Mr Flannery, for years a ranking adviser to Taoiseach Enda Kenny, refused to attend a PAC hearing yesterday on the affairs of Rehab, where he was a director until last month.
With former chief executive Angela Kerins absent due to ill-health, when Rehab chairman Brian Kerr went before the PAC, committee chairman John McGuinness said several key questions remain unanswered.
“It’s clear from our hearings today that there are still outstanding questions for them. To conclude the investigation properly, they would need to come before the committee. That is my opinion after today’s meeting,” Mr McGuinness said last night.
“If they fail to come forward in a voluntary way, we’ll have to request compellability from the CPP,” he said, referring to the Dáil committee on procedure and privileges.
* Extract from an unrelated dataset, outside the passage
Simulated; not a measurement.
{"formula": "Ba2YNbO6", "space_group": "I4/m", "property": "elastic stiffness", "method": {"name": "r²SCAN, from the stresses under small strains with the atoms relaxed, at 0 K", "program": "dft", "known_error": "In our tests of r²SCAN on semiconductors and insulators without moments, the bulk modulus was typically 6% from the measured one (167 crystals), and the shear modulus 4%, mostly too high (57)."}, "notes": ["The remaining notes are on the crystal's structure and ground state.", "In a wide-gap oxide of Ti, V, Nb, Ta, Mo or W, the gap in r²SCAN is typically 0 to 15% below the measured edge of absorption, by our tests."], "caution": "Some of these results are doubtful; see the notes after them.", "structure": {"cell": {"a": 5.964, "c": 8.486}, "sites": [["Ba", "4d", 0, 0.5, 0.25], ["Y", "2a", 0, 0, 0], ["Nb", "2b", 0, 0, 0.5], ["O", "4e", 0, 0, 0.2643], ["O", "8h", 0.2375, 0.2917, 0]], "relaxed_in": "r²SCAN", "starting_structure": "a guess, made by putting other elements into another crystal's structure, and relaxing or resizing it with learned potentials"}, "values": {"bulk_modulus_GPa": null, "shear_modulus_GPa": null, "young_modulus_GPa": null, "poisson_ratio": null, "elastically_stable": null, "elastic_constants_GPa": null, "density_g_per_cm3": 6.08}, "measured": ["The measured isotropic Young's modulus is 217 ± 15 GPa, by nanoindentation, on a polycrystal, for the crystal whose published structure has space group Fm-3m (Solodovnikov et al., Ceramics International, 2026).", "Crystals usually soften as they warm, so a modulus that is measured at room temperature tends to lie below the true one at 0 K.", "Measured on YBa2NbO6 (Fm-3m): density 6.11 g/cm³."], "ground_state": {"method": "r²SCAN", "program": "dft", "energy_above_hull_meV_per_atom": 0, "magnetic_order": "none"}, "notes_on_the_results": {"notes": ["A strain of about 1% moves atoms by up to 0.32 Å, too far for the stresses to be taken as linear in it, so there are no reliable elastic constants. The crystal is very soft along that motion, or unstable. Atoms of the site O2, counting that element's sites in the structure's order, move furthest, one of them roughly along [1−1−1], under the strain ε₃ = −1%, ε₄ = −1.5%, ε₆ = −1.5% (x along a and y in the plane of a and b).", "A linear fit to the stresses all the same gives, in GPa, C₁₁ = 238, C₁₂ = 91.6, C₁₃ = 99.6, C₃₃ = 220, C₄₄ = 66.8, C₆₆ = 74.1, C₁₆ = −2.3 (atoms relaxed under strains of about 1%, x along a and y in the plane of a and b). Hill's mean of those gives a bulk modulus of 142 GPa and a shear modulus of 68.5 GPa. These numbers may be far off, and don't count as results."]}, "run_times": {"this_property": ["r²SCAN relaxation in a fixed cell for the elastic constants, 4 runs (10 atoms, 5×5×5 k-mesh): from 9 s (4 steps) to 18 s (7 steps) on 16 vCPUs, summing to 48 s."]}}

This committee, on which the Government has an inbuilt majority, would determine whether to compel Mr Flannery and Ms Kerins to attend.
“This is a matter that will be put before members at the next meeting, which is on Thursday week,” Mr McGuinness said.
The PAC heard Mr Flannery was paid more than €409,000 in professional fees by Rehab over seven years for work commissioned by Ms Kerins or two other Rehab executives. Mr Flannery, who was Rehab chief executive until 2006, became a director again in 2011. It was the disclosure by The Irish Times of his lobbying work, at a time when he occupied his Fine Gael post, that prompted his exit from the party and the Rehab board.
He received €40,000 in 2007, €68,750 in 2008, €44,044 in 2009, €60,000 in 2010, €51,000 in 2011, €66,000 in 2012 and €79,950 in 2013. Only part of the 2011 payment and his 2012 payment were previously disclosed as Rehab did not publish payments when he was not a director.
Mr Kerr said it would be “more then helpful” if Ms Kerins and Mr Flannery each appeared before the PAC and said he had anxieties about Mr Flannery’s engagement by Rehab when he was a director. “I felt that it was questionable, but I believed he was doing a good job and it was necessary.”
Mr Flannery told The Irish Times yesterday the people who paid him spent their money well. “The work I did was properly entered into, contractually, in every respect, and properly dealt with, and I am very comfortable that people got good value.”